The flywheel-coupling diaphragm is simplified to a two-degree-of-freedom (2-DOF) mass-spring-dashpot system with two shape modes of rocking mode and bending mode. COMSOL Multiphysics is employed to analyze diaphragm vibration characteristics and the structure parameters of the diaphragm are optimized based on the simulation results. The flywheel-coupling structure on stainless steel sheet is produced by ultraviolet laser etching technology. The adjoint spokes of two flywheel vibration units naturally couple to form a simplified intermembrane bridge coupling structure. The vibration units combined with individual fiber form independent fiber-optic F-P sensing units. The displacement of the vibration units changes the light intensity of the F-P sensing units detected by the intensity demodulation system. The intensity demodulation contains a tunable laser, 1×2 fiber splitter, optical circulators, photoelectric detectors, and data acquisition card (Fig. 8). The operating wavelength is determined in a common linear region of two sensors. The real-time IPD calculation is acquired by a phase-sensitive detection algorithm, and the incident angle of the sound wave is localized based on the IPD. The uncoupling two-sensor array is simultaneously subjected to SSL experiments to contrast with the flywheel-coupling acoustic vector sensor.

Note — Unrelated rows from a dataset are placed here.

Computed values

## rhombohedral Hf₂In₂N [R-3m], pressurized to 12 GPa
HSE12 results
computed E_gap: 0.00 eV

## rhombohedral NaLuS₂ (sodium lutetium sulfide) [R-3m]
mBJ results
computed E_gap: 3.57 eV

## rhombohedral ordered Sc₀.₅Al₀.₅N [R3m]
DFT-r2SCAN results
computed E_gap: 3.41 eV

## cubic K₂HfWO₆ [Fm-3m]
DFT-HSE06 results
computed E_gap: 3.39 eV

## hexagonal La₂LiZnSi₂ [P-6m2], fixed La₂CuZnSi₂ cell
DFT-HSE06 results
computed E_gap: 0.00 eV

## rhombohedral Pt₂Au₃ [R-3m], biaxial ε∥ = +1%, (0001) plane
DFT-PBEsol results
computed E_gap: 0.00 eV

## monoclinic Ca₂ZnO₂Br₂ [C2/m]
DD-RSH-CAM results
computed E_gap: 6.32 eV

## VPdGa [P-62m]
DFT-HSE06 results
computed E_gap: 0.00 eV

## monoclinic BaLi₂HfSe₃S [Cm]
DFT-PBEsol results
computed E_gap: 2.26 eV

## tetragonal La₃MnSb [P4mm]
HISS results
computed E_gap: 0.00 eV

## cubic Li₃Ga [Fm-3m]
WC results
computed E_gap: 0.00 eV

## cubic Tl₂VF₆ [Fm-3m], +1.6% uniaxial deformation along [111], cell otherwise fixed
optB88-vdW results
computed E_gap: 0.00 eV

## monoclinic La₂NdYPd₄ [Cm]
DFT-HSE06 results
computed E_gap: 0.00 eV

## rhombohedral Ba₂SrH₃O₃Br₃ [R3]
DFT-HSE06 results
computed E_gap: 5.52 eV

## La2NiIr [Cm]
HSE12 results
computed E_gap: 0.00 eV

## tetragonal RhPt₅ [P4/mmm]
DFT-HSE06 results
computed E_gap: 0.00 eV

## orthorhombic WCr₅ [Cmmm]
DFT-PBEsol results
remark: doubtful: it relaxed to a cell whose proportions differ from the given one's by over 8%
computed E_gap: 0.00 eV

## tetragonal ZrTaSi [I4/mmm], +4.5% [001]/[100] shear strain
optB88-vdW results
computed E_gap: 0.00 eV

## RbKO2 [C2/c]
DFT-HSE06 results
computed E_gap: 3.88 eV

## tetragonal AgGa₂AsTe₂ [I-4m2]
DFT-r2SCAN results
computed E_gap: 0.21 eV

## tetragonal Pt₅Ag₄ [I4/mmm]
DFT-PBEsol results
computed E_gap: 0.00 eV

## β-gallium(III) selenide, biaxial ε∥ = +1.5%, (010) plane
DFT (LDA) results
computed E_gap: 0.98 eV
lab value: unstrained Ga2Se3 (Cc): band gap 2.28 eV (optical absorption edge)

## rhombohedral Ti₂IrAl₃ [R-3m]
TPSS results
computed E_gap: 0.00 eV

## hexagonal YCu₂Al₃ [P6/mmm]
LDA+SOC results
computed E_gap: 0.00 eV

Within PBEsol, Ag2CdMgCs2S4 (C222) is found to have a CBM effective mass of 0.45 m_e.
First-principles data

Q: What does HSE06@PBE give for a 2D sheet of BiSbTe3?
A: The calculated band gap is 1.14 eV.

Q: What does PBE give for monoclinic In2GaPAs2 (Cm, no. 8) (remark: doubtful: the gap is so narrow that the bands may be inverted)?
A: The hole mass (harmonic mean over directions) is 0.048 m_e.

Task: estimate the r²SCAN result for cubic Li8S3O (Pm-3m, no. 221) ((001) biaxial strain, ε∥ = +2.25%, ε⊥ = 0).
Answer: calculated smallest direct gap 3.482 eV

As measured, unstrained GaSe (P63/mmc) has a band gap of 2.0 eV.
Task: estimate the HSEsol result for 2H β-GaSe (under biaxial strain of +0.8% in the (0001) plane).
Answer: calculated band gap 1.43 eV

Task: estimate the r2SCAN+rVV10 result for tetragonal LiBiSe2 (I41/amd).
Answer: cell volume per atom 24.1 Å3/atom

Q: What does hybrid DFT (HSE06) give for orthorhombic CuHgSI (Pna21)?
A: The calculated smallest direct gap is 1.80 eV.

Q: What does r2SCAN, from the optical spectrum give for tetragonal MgAlSb (I4/mmm) (wavelength: 400, thickness: 10)?
A: The ħω_p (Drude) is 5.93 eV.

Q: What does r2SCAN+rVV10 give for tetragonal Rb3Cd2Cl7 (I4/mmm)?
A: The total magnetic moment per atom is 0.00 μB per atom.

Task: estimate the DFT (r2SCAN) result for cubic Tl2ScInCl6 (Fm-3m).
Answer: density ρ 4.07 g/cm3 and cohesive energy 3.44 eV atom⁻¹

Q: What does hybrid DFT (HSE06) give for orthorhombic Ba2TaO3N (Immm)?
A: The total magnetic moment per atom is 0.00 μB per atom.

Q: What does DFT-PBEsol give for tetragonal TcSn2 (I4/m)?
A: The Allen–Dynes logarithmic average frequency is 14.3 meV and the twice the first moment of the Eliashberg function α²F(ω) is 97 meV².

Q: What does DFT (r2SCAN) give for monoclinic NaAsF6 (Cm)?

The proposed sensor has a wide frequency range of IPD gain. The rocking mode and bending mode eigenfrequency is simulated as 7.2 kHz and 7.6 kHz. The simulation results exhibit a significant gain in the frequency range of 5 kHz to 7.4 kHz, with a maximum gain of 4.5 at 7.2 kHz (Fig. 4). The experimental results are in good agreement with simulations conducted in COMSOL Multiphysics (Fig. 10). The measured eigenfrequency is 7.2 kHz and 7.6 kHz with a slight discrepancy. The sensitivities of the sensing units are S1=0.24V/Pa@7.6kHz and S2=0.21V/Pa@7.6kHz. Two-dimensional planar SSL in -90°-90° based on IPD cues is achieved (Fig. 11). The experiment results from 5 kHz to 7.4 kHz present a wide frequency range IPD gain with a maximum gain of 5.05 at 7.2 kHz (Fig. 12). Cavity length and fiber end face inclination affect the spectrum of each sensing unit (Fig. 7). As a result, sensor consistency is difficult to achieve due to unavoidable processing errors. Since the phase-sensitive-detection algorithm is affected by noise, low signal-noise-ratio (SNR) signals may incur high localization errors. Both experimental and simulation results characterize that the sensor has a wide frequency range of IPD amplification effect.

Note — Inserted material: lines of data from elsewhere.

First-principles data

When an iron-on-tungsten substitution (FeW) (4-fold site) in La2W3O12 [#15] (1 of 6 replaced) is calculated with hybrid DFT (HSE06), the lattice constant a is 7.953 Å, the lattice constant b is 11.95 Å, the lattice constant c is 11.47 Å, the mean distance from the doped site to its 4 nearest neighbours is 1.629 Å and the change in volume per atom is -1.010 %.
We ran PET-MAD-S 1.6 (machine-learned potential) on ordered Ba0.8Ca0.2F2 [#87] and found that its elastic constant C44 is 26.73 GPa, its Poisson's ratio (Hill average) is 0.314, its longitudinal speed of sound in a polycrystal is 4.616 km/s, its transverse speed of sound in a polycrystal is 2.402 km/s and its elastic Debye temperature is 303.1 K.
When a molybdenum-on-titanium substitution (MoTi) in ScHfTi2Sb2 [#107] (1 of 10 replaced) is calculated with TASK, the density of states within about 0.4 eV of the Fermi level is 0.652 states/eV per atom.
We ran hybrid DFT (HSE06) on LaZrPd2 [#123] (remark: doubtful: it includes the strain energy of another functional's geometry) and found that its energy of formation is -0.79 eV/atom.
When Rb6TeSF2 [#225] is calculated with PET-MAD-S 1.6+D3(BJ) (machine-learned potential), the shear modulus (Hill average) is 13.13 GPa, the Young's modulus (Hill average) is 33.23 GPa, the highest zone-centre vibration of the computed cell is 247.6 cm⁻¹, the Poisson's ratio (Hill average) is 0.266, the longitudinal speed of sound in a polycrystal is 3.284 km/s and the transverse speed of sound in a polycrystal is 1.855 km/s.
When a germanium-on-silicon substitution (GeSi) (next to 6 Cu and 3 Mg) in MgCuSi [#157] (1 of 9 replaced) is calculated with DFT-PBEsol, the density of states within about 0.4 eV of the Fermi level is 0.384 states/eV per atom.
When Pt substituting for Ni in YbNi2Si2 [I4/mmm] (1 in 10) is calculated with HSE12, the density of states within about 0.4 eV of the Fermi level is 0.418 states/eV per atom.
When a nitrogen-on-selenium substitution (NSe) in Sc2CuSe [#11] (1 of 8 replaced) is calculated with BEEF-vdW, the density of states within about 0.4 eV of the Fermi level is 0.727 states/eV per atom.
First-principles data

We ran r2SCAN meta-GGA on rhombohedral Sr2PdPtO6 [R-3] and found that its average on-site harmonic force constant for strontium is 129 N/m, its average on-site harmonic force constant for palladium is 400 N/m, its average on-site harmonic force constant for platinum is 499 N/m and its average on-site harmonic force constant for oxygen is 167 N/m.
We ran r²SCAN+rVV10 on GaSe2 [P1] and found that its average on-site harmonic force constant for gallium is 152 N/m and its average on-site harmonic force constant for selenium is 123 N/m.
When orthorhombic YAgO3 [Pbcm] is calculated with r2SCAN meta-GGA, the average on-site harmonic force constant for silver is 429 N/m, the average on-site harmonic force constant for yttrium is 162 N/m and the average on-site harmonic force constant for oxygen is 188 N/m.
We ran r²SCAN+U on BaCo2(AsO4)2 [R-3] and found that its average on-site harmonic force constant for barium is 57 N/m, its average on-site harmonic force constant for cobalt is 186 N/m, its average on-site harmonic force constant for arsenic is 764 N/m and its average on-site harmonic force constant for oxygen is 248 N/m.
We ran r²SCAN+rVV10 on SiSeS [Ima2] and found that its average on-site harmonic force constant for silicon is 289 N/m, its average on-site harmonic force constant for selenium is 155 N/m and its average on-site harmonic force constant for sulfur is 177 N/m.
When β-MnS [F-43m] is calculated with r2SCAN meta-GGA, the average on-site harmonic force constant for manganese is 112 N/m and the average on-site harmonic force constant for sulfur is 131 N/m.
We ran r2SCAN meta-GGA on hexagonal ScBe5 [P6/mmm] and found that its average on-site harmonic force constant for scandium is 164 N/m and its average on-site harmonic force constant for beryllium is 135 N/m.
We ran r2SCAN meta-GGA on trigonal SrTaAsO6 [P312] and found that its average on-site harmonic force constant for strontium is 97 N/m, its average on-site harmonic force constant for tantalum is 532 N/m, its average on-site harmonic force constant for arsenic is 536 N/m and its average on-site harmonic force constant for oxygen is 244 N/m.
When monoclinic TmCuW2O8 [P2/c] is calculated with r2SCAN meta-GGA, the average on-site harmonic force constant for thulium is 211 N/m, the average on-site harmonic force constant for copper is 59 N/m, the average on-site harmonic force constant for tungsten is 743 N/m and the average on-site harmonic force constant for oxygen is 248 N/m.
We ran r2SCAN meta-GGA on AgFeCr4Se8 [F-43m] and found that its average on-site harmonic force constant for silver is 80 N/m, its average on-site harmonic force constant for iron is 124 N/m, its average on-site harmonic force constant for chromium is 153 N/m and its average on-site harmonic force constant for selenium is 129 N/m.
We ran r2SCAN meta-GGA on monoclinic FeZr2S4 [Cm] and found that its average on-site harmonic force constant for iron is 151 N/m, its average on-site harmonic force constant for zirconium is 165 N/m and its average on-site harmonic force constant for sulfur is 149 N/m.
When orthorhombic Co7O2(AsO6)(AsO4) [Imma] is calculated with r²SCAN+U, the average on-site harmonic force constant for cobalt is 181 N/m, the average on-site harmonic force constant for arsenic is 632 N/m and the average on-site harmonic force constant for oxygen is 228 N/m.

At the r²SCAN level, Ca2GaSbO6 (P4/mmm) (remark: doubtful: the cell is unstable against strain in DFT) shows a shear modulus (Hill average) of 84.50 GPa, a Young's modulus (Hill average) of 218.3 GPa, an elastic constant C11 of 359.6 GPa, an elastic constant C12 of 95.93 GPa, an elastic constant C13 of 95.75 GPa and an elastic constant C33 of 286.0 GPa.
According to GGA-PBEsol, KYO2 (R-3m) has a hole mass (harmonic mean over directions) of 1.028 m_e.
At the GGA-PBE level, TiNbAl2 (R-3m) (on the lattice of TiCoAl2) shows a density of states within about 0.2 eV of the Fermi level of 0.815 states/eV per atom, a mean Fermi velocity of 3.386 10⁵ m/s, a Drude plasma energy (mean over directions) of 4.723 eV, a Drude plasma energy (in the basal plane) of 4.882 eV, a Drude plasma energy (along c) of 4.388 eV and a resistivity times mean free path, ρλ (mean over directions) of 9.347 10⁻¹⁶ Ω m².
According to GGA-PBEsol, MgTl2C2 (P-3m1) has a calculated band gap of 0.00 eV.
At the MACE-MPA-0 (machine-learned potential) level, the lanthanum scandium indium oxide La2ScInO6 (Fm-3m, no. 225) shows an energy of formation of -2.92 eV per atom.
At the MACE-MPA-0 (machine-learned potential) level, ScInN2 (R-3m) (-1% biaxial strain in the (0001) plane) shows an energy relative to the unstrained cell of 3.211 meV/atom and a mean in-plane stress, positive in tension of -4.312 GPa.
According to PBE+D3(BJ), WSSe (R3m, no. 160) has an energy of formation of -0.76 eV per atom.
At the HSE level, an ultrathin sheet of ordered GeS0.5Se0.5 (+1% uniaxial strain along a shortest lattice vector) shows a calculated band gap of 1.50 eV.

Task: estimate the derived from a search for surface states (r²SCAN) result for Sr2(AsO4)Cl (P21/c, no. 14) (remark: may differ on a face or cut of like energy).
Answer: semilocal Eg(surface)/Eg(bulk) 99 %

Q: What does derived from a search for surface states (r²SCAN+rVV10) give for CdBeSe2 (P41212)?
A: The semilocal Eg(surface)/Eg(bulk) is 100 %.

Q: What does derived from a search for surface states (r²SCAN) give for MgAl4As4Te (P21) (remark: may differ on a face or cut of like energy)?
A: The semilocal Eg(surface)/Eg(bulk) is 87 %.

Q: What does derived from a search for surface states (r²SCAN) give for InPO4 (indium orthophosphate) (Pnma, no. 62)?
A: The semilocal Eg(surface)/Eg(bulk) is 74 %.

Task: estimate the derived from a search for surface states (r²SCAN) result for MgZnAl2GeTe3 (Pc, no. 7).
Answer: semilocal Eg(surface)/Eg(bulk) 99 %

Q: What does derived from a search for surface states (r²SCAN) give for InAlO3 (C2/m, no. 12)?
A: The semilocal Eg(surface)/Eg(bulk) is 98 %.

We propose a flywheel-like fiber-optic F-P acoustic vector sensor for wide-range IPD gain based on the diaphragm coupling gain principle. The proposed flywheel-coupling diaphragm has two vibration modes of rocking and bending. The corresponding eigenfrequencies of 7.2 kHz and 7.6 kHz are calculated by COMSOL Multiphysics. The sensor has an obvious IPD amplification effect from 5 kHz to 7.4 kHz in the frequency ranges. The maximum sensitivity and gain are acquired at 7.2 kHz in the simulation. Cavity length and fiber end face inclination affect the spectrum of each sensing unit, limiting the SSL accuracy based on interaural intensity difference. Our paper applies a phase-sensitive-detection algorithm to obtain the phase difference between the two signals in real time. However, the method does not apply to low SNR signals. Meanwhile, the algorithm accuracy is affected by DC components, harmonics, and other factors. Finally, the scheme based on IPD is chosen and a flywheel-coupling diaphragm fiber-optic F-P acoustic vector sensor is fabricated. The first-order eigenfrequency is measured at around 7.2 kHz. The structure achieves SSL with IPD gain in the frequency range from 5 kHz to 7.4 kHz, compared with an uncoupling fiber-optic F-P acoustic sensor array. The measured maximum gain factor of 5.05 is better than the simulation results. The maximum line size of the proposed sensor is smaller than the wavelength of the test acoustic wave to realize a miniaturized acoustic vector sensor with a simple structure and easy processing. The detection method using optical principles can be applied to satisfy SSL needs in extreme environments.